— YOUR INSTRUCTIONS —
Would you please retype, exactly, the lines of the listing below between the line with "Al2Mg & P-3m1, trigonal" and the line with "Na3Sr2UTe6, C2/m, r2SCAN+rVV10, 0.00", inclusive?

— RECORDS PROVIDED —
{"formula": "Fe7Ga", "sg": "I4/mmm", "case": "(100) surface, slab: large", "xc": "RPBE", "E_ad of F using RPBE [eV]": -0.913}
{"formula": "TaSn₂(011) slab", "sg": "Fddd", "case": "slab: large", "xc": "RPBE", "E_ad of F using RPBE [eV]": -1.703}
{"formula": "D023 HfAl₃(114) slab", "case": "slab: large", "xc": "RPBE", "E_ad of F using RPBE [eV]": -1.752}
{"formula": "Cu₃Be(001) slab", "sg": "P4/mmm", "case": "slab: large", "xc": "RPBE", "E_ad of F using RPBE [eV]": -0.292}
Calculated properties

According to r²SCAN, GdAc₅O₈ (gadolinium actinium oxide) in P3m1 has a net magnetic moment μ of 0.00 μ_B/atom. At the r²SCAN level, Ba₂Bi₂OSe₄ in Pnma shows a net magnetic moment μ of 0.00 μ_B/atom. At the r²SCAN level, Ta₃CoB₄ (tantalum cobalt boride) in C2/m shows a net magnetic moment μ of 0.00 μ_B/atom. At the r2SCAN+U level, NiWSiO6 in Pna21 (remark: the magnetic order is undecided) shows a net magnetic moment μ of 0.22 μ_B/atom. At the r²SCAN level, Sc₂GaO₄ (scandium gallium oxide) in Pc shows a net magnetic moment μ of 0.00 μ_B/atom. At the r²SCAN level, niobium dioxyfluoride in Cmcm shows a net magnetic moment μ of 0.00 μ_B/atom. At the r2SCAN+rVV10 level, Y₃RuSb₄ (yttrium ruthenium antimonide) in R3̄m shows a net magnetic moment μ of 0.00 μ_B/atom. According to r²SCAN, SrBeScBO₅ in Cm has a net magnetic moment μ of 0.00 μ_B/atom. At the r2SCAN+rVV10 level, thallium(I) telluride in P6₃/mmc shows a net magnetic moment μ of 0.00 μ_B/atom. At the r2SCAN+rVV10 level, Cu6InP3 in P4/nmm shows a net magnetic moment μ of 0.00 μ_B/atom. At the r²SCAN level, lanthanum monofluoride in F4̄3m shows a net magnetic moment μ of 0.00 μ_B/atom. According to r²SCAN, AgInSb₂ (silver indium antimonide) in P4₂/mmc has a net magnetic moment μ of 0.00 μ_B/atom.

First-principles data

GeSi3O8 (space group Cmmm), on the lattice of SnSi3O8 by TM -> computed minimum direct energy gap 2.923 eV
monoclinic KBi2NbSe6 (space group C2/m) by HSE06 -> computed minimum direct energy gap 0.652 eV
monoclinic Ca2UP2O10 (space group C2/m) by HSE06 -> computed minimum direct energy gap 4.137 eV
chalcopyrite copper aluminium ditelluride, (001) plane strained biaxially by +1.5% by HSE06 -> computed minimum direct energy gap 2.113 eV, harmonic mean of the directional hole effective masses 0.311 m₀, E_strain 2.634 meV/atom, half-trace of the in-plane stress tensor (compression negative) 0.922 GPa; vs experiment: unstrained CuAlTe2 (I-42d): band gap = 2.06 eV (approximate)
triclinic C11H17NO3 (space group P1), uniaxial strain ∥ [001]: -0.75% by HSE06+D3(BJ) -> computed minimum direct energy gap 5.671 eV
tetragonal Pb3GeSe4 (space group I4/mmm) by evGW@r²SCAN -> computed minimum direct energy gap 0.557 eV, median photon energy of the optical transitions 2.770 eV
monoclinic ordered PdSe0.5S1.5 (space group P2_1), (001) plane strained biaxially by -0.8% by M06-SX -> computed minimum direct energy gap 2.065 eV
monoclinic Pb2MgSnSe2S2 (space group Pm), same cell size and shape as Pb2CdSnSe2S2 by r2SCAN (remark: doubtful: the gap is so narrow that the bands may be crossed or inverted) -> computed minimum direct energy gap 0.088 eV
rhombohedral Cd6S5Te (space group R3), uniaxial strain ∥ [1-100]: -0.5% by PBEsol -> computed minimum direct energy gap 0.842 eV
monoclinic C20H18 (space group C2) by HSE06+D3(BJ) -> computed minimum direct energy gap 4.107 eV
tetragonal SrPbCr2O8 (space group I-4m2), same cell size and shape as SrCaCr2O8 by CAM-B3LYP+SOC -> computed minimum direct energy gap 6.476 eV, C11 162.6 GPa, C12 34.78 GPa, C13 62.38 GPa, C33 235.9 GPa, C44 21.25 GPa
Sn2ZrO4 (space group P42/mbc), on the lattice of Sn2TiO4 by r2SCAN -> computed minimum direct energy gap 1.761 eV
SrCaPd2O6 (space group Amm2), -1.6% uniaxial strain along [010] by PBEsol -> computed minimum direct energy gap 0.682 eV
RbMgAs (space group P4/nmm) by PBEsol+D3(BJ) -> computed minimum direct energy gap 1.472 eV
α-perfluoromethane (space group C2/c), (001) plane strained biaxially by +1.5% by HLE17 -> computed minimum direct energy gap 11.44 eV
triclinic C14H4S12 (space group P-1), (001) plane strained biaxially by -1% by DD-r²SCANH -> computed minimum direct energy gap 2.694 eV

DFT results

## zinc-blende SnC (F-43m), (110) surface, 10.7 Å film, hydrogen-capped
HSE06@PBE results
computed minimum direct band gap: 2.481 eV

## cubic K2PtBr6 (Fm-3m), (111) surface, 11.5 Å film
HSE06@PBE results
ionization potential: 7.04 eV

## willemite-II N<sub>4</sub>Si<sub>3</sub>, Ga<sub>Si</sub> defect, site fraction 1/12
DFT (PBEsol) results
a-axis length: 6.501 Å
⟨d<sub>NN</sub>⟩ (dopant site, 4-fold coordination): 1.900 Å
relative change in mean atomic volume: 2.082 %

## CdZnSe2 (P3m1), (11-20) surface, 4.1 Å film
PET-MAD-S 1.6 (machine-learned potential) results
surface energy σ: 0.29 J/m²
GGA-PBEsol gives Ag2 Ge1 Pb1 S4 in Aem2 a formation energy from the elements of -0.20 eV atom⁻¹. In experiments on Ag2 Ge1 Pb1 S4 (phase not stated), the formation enthalpy is -303.6 kJ/mol (298 K, saturated solid solution based on the compound, extrapolated from 240-290 C, EMF). r²SCAN predicts that As2 Mg1 Sn1 in R3m (remark: doubtful) has a formation energy from the elements of -0.36 eV atom⁻¹. GGA-PBEsol predicts that Li6S2HCl in C2 has a formation energy from the elements of -1.13 eV atom⁻¹. AM05 predicts that Cu1 S2 Sb1 in R3m (remark: doubtful: it includes the strain energy of another functional's geometry) has a formation energy from the elements of 0.01 eV atom⁻¹. When Cu1 S2 Sb1 (Pnma) is measured, the formation enthalpy is -127 kJ/mol (at 298 K, by electromotive force measurements). PBE+D3(BJ) predicts that WVSe4 in P-6m2 has a formation energy from the elements of -0.62 eV atom⁻¹. PET-OMat-S (machine-learned potential) predicts that C3 Si5 in Pmm2 has a formation energy from the elements of 0.48 eV atom⁻¹. r²SCAN gives wurtzite SnC (remark: doubtful: it includes the strain energy of another functional's geometry) a formation energy from the elements of 0.69 eV atom⁻¹. r²SCAN predicts that Fe1 Hf6 S1 Te1 in P$\bar{6}$ has a formation energy from the elements of -0.53 eV atom⁻¹. LAK predicts that Ba3 F2 O5 Y2 in I4/mmm has a formation energy from the elements of -3.65 eV atom⁻¹. GGA-PBEsol gives As1 In2 P1 in R3m a formation energy from the elements of -0.21 eV atom⁻¹. GGA-PBE gives NaMgLaMoO6 in F-43m a formation energy from the elements of -2.51 eV atom⁻¹. WC predicts that B1 Ga1 N2 in R3m has a formation energy from the elements of -0.47 eV atom⁻¹. GGA-PBE predicts that C1 Ge3 Si4 in P$\bar{4}$3m (remark: doubtful: it includes the strain energy of another functional's geometry) has a formation energy from the elements of 0.24 eV atom⁻¹. PET-MAD-S 1.6 (machine-learned potential) predicts that Ge1 N2 Sr1 in P4/nmm has a formation energy from the elements of -0.58 eV atom⁻¹. SevenNet-l3i5 (machine-learned potential) gives Li2 Nb1 O6 Sb1 in R$\bar{3}$ a formation energy from the elements of -2.06 eV atom⁻¹. LDA predicts that H2 Li1 Zn1 in P4/mmm (remark: doubtful: it includes the strain energy of another functional's geometry) has a formation energy from the elements of -0.11 eV atom⁻¹.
DFT results

PET-MAD-S 1.6 (machine-learned potential) predicts that Hf2AuCuSi4 [P-4m2] (remark: without LO-TO splitting) has a highest zone-center phonon frequency of 338 cm-1.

Simulation summary

crystal & symmetry & case & method & result \\
\hline
Ru4GeSi3 & R3, rhombohedral & point defect V(Ru)^{0} (next to 2 Ge, 6 Ru and 5 Si), relative to the pure elements, supercell of 32 atoms & DFT (PBEsol) & formation energy 1.3 eV \\
Al2Mg & P-3m1, trigonal & (0001) surface, t_film = 21.5 Å & DFT-LDA & work function 4.0 eV \\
Computed values

At the PBE level, AlGa5N6 (space group #156) (-1.2% biaxial strain in the (10-10) plane) (remark: without LO-TO splitting) shows a highest phonon wavenumber at q = 0 (without LO–TO splitting) of 773 1/cm.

Simulation summary

Q: What does r²SCAN+rVV10 give for Si3N4(0001) (β phase, starting termination 6.0 F/nm² and 6.0 NH/nm², then N → 3 F at 0.7 sites/nm²) (1.50 nm² surface cell) (remark: a rebuilt layer, which a real surface needn't reach; from a provisional projection)?
A: The mean F-Si ICOHP for added fluorine bonded to 1 Si is -9.09 eV and the ⟨ICOBI⟩(F–Si), added F, CN_Si = 1 is 0.68.

Task: estimate the r²SCAN+rVV10 result for silanol-terminated alpha-quartz SiO2 (0001) surface (9.7 geminal OH/nm²) after a HF uptake of 4.2 molecules/nm² (1.44 nm² surface cell) (remark: a rebuilt layer, which a real surface needn't reach; from a provisional projection).
Answer: mean F-Si ICOHP for added fluorine bonded to 1 Si -8.88 eV and ⟨ICOBI⟩(F–Si), added F, CN_Si = 1 0.65

Q: What does r²SCAN+rVV10 give for initially clean Si(100)-p(2×2) with buckled dimers after adsorption of 3.4 HF molecules per nm² (1.18 nm² surface cell) (remark: from a provisional projection)?
A: The mean F-Si ICOHP for added fluorine bonded to 1 Si is -8.02 eV and the ⟨ICOBI⟩(F–Si), added F, CN_Si = 1 is 0.65.

Task: estimate the r²SCAN+rVV10 result for Si0.5Ge0.5(100)(2×1) with one H on each dimer atom and 0.8 HF per nm² adsorbed onto it (1.23 nm² surface cell) (remark: a rebuilt layer, which a real surface needn't reach; from a provisional projection; one random arrangement of the alloy).
Answer: mean F-Si ICOHP for added fluorine bonded to 1 Si -7.80 eV and ⟨ICOBI⟩(F–Si), added F, CN_Si = 1 0.64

Simulation summary

compound, symmetry, functional, magnetic moment [μB per atom]
Co4RhAl5, P4/mmm, DFT-r2SCAN, 0.00
Mn2CoInC, P4/mmm, DFT-r2SCAN, 1.54
Na3Sr2UTe6, C2/m, r2SCAN+rVV10, 0.00
Zr3CuZn8, R3m, DFT-r2SCAN, 0.16
ordered ZrVGe0.5Si0.5, P4mm, DFT-r2SCAN, 0.00
CaN2, C2/c, DFT-r2SCAN, 0.00
Pa2CTe2, C2/m, DFT-r2SCAN, 0.00
MnSn3Br8, R-3m, r2SCAN+U+rVV10, 0.00
La3MgCo8, R3m, DFT-r2SCAN, 0.24
RbGd(NH2)4, C2/c, DFT-r2SCAN, 0.00
Zr5Fe4Rh, P4/mmm, DFT-r2SCAN, 0.32
AgCuPO4, I-4, DFT-r2SCAN, 0.00
Y12Co6Pd, Im-3, DFT-r2SCAN, 0.02
MgVRh2, P4/mmm, DFT-r2SCAN, 0.00
Pb2Ni(PO4)2, P2_1/c, r2SCAN+U, 0.00
Y5Mg4, P6_3/mcm, DFT-r2SCAN, 0.00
DFT results

Y₂Ni₁₂P₇ (space group P-6), (21-31) slab, no spin | r2SCAN+rVV10 | surface energy per unit area: 1.8 J/m²
La₂AgSbO₆ (space group P2₁/c), (011) slab | DFT (r2SCAN) (remark: may be polar) | surface energy per unit area: 1.1 J/m²
HgAl₂S₄ (space group I-4), (102) slab | DFT (r2SCAN) | surface energy per unit area: 0.6 J/m²
In₅Te₆ (space group C2/m), (001) slab | r2SCAN+rVV10 | surface energy per unit area: 0.4 J/m²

First-principles data

PBEsol run on In3AlSb4 (space group Pmm2) finished: maximum zone-centre vibrational frequency of the computational cell = 299.4 cm^-1
PBEsol+D3 run on MgHgSe2 (space group P-4m2) (remark: doubtful: it relaxed to a cell whose proportions differ from the given one's by over 8%) finished: maximum zone-centre vibrational frequency of the computational cell = 312.9 cm^-1
SevenNet-0+D3(BJ) (machine-learned potential) run on F2H8NP (space group No. 216) finished: maximum zone-centre vibrational frequency of the computational cell = 2966 cm^-1
PBEsol run on MnTe (space group Cmc21), -2.4% biaxial strain in the (100) plane finished: maximum zone-centre vibrational frequency of the computational cell = 206.8 cm^-1, largest atomic spin magnetic moment = 4.091 μB, strain energy per atom = 5.146 meV atom⁻¹, avg. in-plane stress (+ = tension) = -1.145 GPa; vs expt.: unstrained MnTe (P63/mmc): ordered moment = 4.35 μB (single crystal, for Mn, single-crystal neutron diffraction at 90 K)
PBEsol run on O2SeY2 (space group No. 139) finished: maximum zone-centre vibrational frequency of the computational cell = 623.5 cm^-1
MACE-MPA-0 (machine-learned potential) run on Co2FeGe (space group No. 123) finished: maximum zone-centre vibrational frequency of the computational cell = 275.1 cm^-1
SevenNet-0 (machine-learned potential) run on Ca6GeO2Si (space group No. 44) finished: maximum zone-centre vibrational frequency of the computational cell = 322.9 cm^-1, ΔH_mix relative to Ca3SiO (Imma) and Ca3GeO (Imma) = -2.005 meV atom⁻¹
r²SCAN run on AsGa3Sb2 (space group No. 2) finished: maximum zone-centre vibrational frequency of the computational cell = 254.9 cm^-1, ΔH_mix relative to GaSb (R-3m) and GaAs (R-3m) = 9.166 meV atom⁻¹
Q: What does HSEsol give for Ag2SeBr6 in Fm-3m, no. 225?
A: The theoretical band gap is 2.10 eV.

Q: What does PBE+D3 give for Si5C3Ge2 in R3m, no. 160 (remark: doubtful: it includes the strain energy of another functional's geometry)?
A: The energy of formation is 0.27 eV per atom.

Task: estimate the LDA (VWN) result for C11b Cr2Al in I4/mmm (-1% uniaxial strain along [110]).
Answer: density of states within about 0.2 eV of the Fermi level 0.884 states/eV per atom and mean Fermi velocity 2.624 10⁵ m/s

Task: estimate the DFT (PBEsol) result for Sr2NbTiO6 in P4/mmm (+1.5% biaxial strain in the (001) plane).
Answer: volume 12.7 Å³ per atom

Task: estimate the DFT (PBE) result for CdZnO2 in P-4m2, no. 115 (+1.5% uniaxial deformation along [100]).
Answer: volume 14.5 Å³ per atom

Task: estimate the WC result for a two-dimensional structure of iron(II) chromate.
Answer: work function 7.13 eV

Task: estimate the DFT (PBE) result for Ge5Si3 in P3m1, no. 156.
Answer: lattice constant a 3.987 Å, lattice constant c 13.08 Å, density 4.127 g/cm³, mean distance to the nearest neighbour 2.423 Å, shortest distance from Si to its first shell of neighbours 2.358 Å and longest distance from Si to its first shell of neighbours 2.450 Å

Q: What does revTPSS give for cubic barium titanate?
A: The theoretical smallest direct gap is 1.940 eV.
In experiments on BaTiO3 (Pm-3m), the band gap is 3.41 eV (thermal gap from high-temperature equilibrium conductivity (above 600 C), conductivity minimum vs PO2).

LAK run on InGaAs2 [P1], neutral H interstitial, 24-atom cell finished: calculated widest gap in the density of states around E_F = 0.759 eV, calculated energy separation between the highest filled and lowest empty states = 0.000 eV [expt.: undoped Ga0.5In0.5As (alloy, F-43m): band gap = 0.75 eV]
revPBE run on YSc2Al3N6 [Cm] finished: calculated widest gap in the density of states around E_F = 1.068 eV, calculated energy separation between the highest filled and lowest empty states = 1.068 eV
HSE06+D3(BJ) run on ordered GaTe0.5Se0.5 [P-6m2] finished: calculated widest gap in the density of states around E_F = 0.800 eV, calculated energy separation between the highest filled and lowest empty states = 0.800 eV [expt.: GaTe0.5Se0.5 (alloy, monoclinic, C2/m): band gap = 1.8 eV (nanostructure, photoluminescence)]
HSE run on ScGaAlN3 [Imm2] finished: calculated widest gap in the density of states around E_F = 2.940 eV, calculated energy separation between the highest filled and lowest empty states = 2.940 eV
HSE06@PBE run on ordered Mg0.5Zn0.5O [R3m] finished: calculated widest gap in the density of states around E_F = 3.481 eV, calculated energy separation between the highest filled and lowest empty states = 3.481 eV [expt.: Mg0.5Zn0.5O (alloy): band gap = 4.5 eV (film, metastable solid solution)]
mBJ run on Mg3CTe [Pm-3m] finished: calculated widest gap in the density of states around E_F = 1.398 eV, calculated energy separation between the highest filled and lowest empty states = 1.398 eV
HSEsol run on ordered Ge0.75Si0.25O2 [Cmmm], neutral silicon-on-germanium antisite (Si_Ge) (site 1 of 2), periodic cell with 24 atoms finished: calculated widest gap in the density of states around E_F = 3.726 eV, calculated energy separation between the highest filled and lowest empty states = 3.726 eV
HSE06@PBE run on Zr3Si3N8 [R3] finished: calculated widest gap in the density of states around E_F = 3.858 eV, calculated energy separation between the highest filled and lowest empty states = 3.858 eV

— YOUR SOLUTION —
Al2Mg & P-3m1, trigonal & (0001) surface, t_film = 21.5 Å & DFT-LDA & work function 4.0 eV \\
Computed values

At the PBE level, AlGa5N6 (space group #156) (-1.2% biaxial strain in the (10-10) plane) (remark: without LO-TO splitting) shows a highest phonon wavenumber at q = 0 (without LO–TO splitting) of 773 1/cm.

Simulation summary

Q: What does r²SCAN+rVV10 give for Si3N4(0001) (β phase, starting termination 6.0 F/nm² and 6.0 NH/nm², then N → 3 F at 0.7 sites/nm²) (1.50 nm² surface cell) (remark: a rebuilt layer, which a real surface needn't reach; from a provisional projection)?
A: The mean F-Si ICOHP for added fluorine bonded to 1 Si is -9.09 eV and the ⟨ICOBI⟩(F–Si), added F, CN_Si = 1 is 0.68.

Task: estimate the r²SCAN+rVV10 result for silanol-terminated alpha-quartz SiO2 (0001) surface (9.7 geminal OH/nm²) after a HF uptake of 4.2 molecules/nm² (1.44 nm² surface cell) (remark: a rebuilt layer, which a real surface needn't reach; from a provisional projection).
Answer: mean F-Si ICOHP for added fluorine bonded to 1 Si -8.88 eV and ⟨ICOBI⟩(F–Si), added F, CN_Si = 1 0.65

Q: What does r²SCAN+rVV10 give for initially clean Si(100)-p(2×2) with buckled dimers after adsorption of 3.4 HF molecules per nm² (1.18 nm² surface cell) (remark: from a provisional projection)?
A: The mean F-Si ICOHP for added fluorine bonded to 1 Si is -8.02 eV and the ⟨ICOBI⟩(F–Si), added F, CN_Si = 1 is 0.65.

Task: estimate the r²SCAN+rVV10 result for Si0.5Ge0.5(100)(2×1) with one H on each dimer atom and 0.8 HF per nm² adsorbed onto it (1.23 nm² surface cell) (remark: a rebuilt layer, which a real surface needn't reach; from a provisional projection; one random arrangement of the alloy).
Answer: mean F-Si ICOHP for added fluorine bonded to 1 Si -7.80 eV and ⟨ICOBI⟩(F–Si), added F, CN_Si = 1 0.64

Simulation summary

compound, symmetry, functional, magnetic moment [μB per atom]
Co4RhAl5, P4/mmm, DFT-r2SCAN, 0.00
Mn2CoInC, P4/mmm, DFT-r2SCAN, 1.54
Na3Sr2UTe6, C2/m, r2SCAN+rVV10, 0.00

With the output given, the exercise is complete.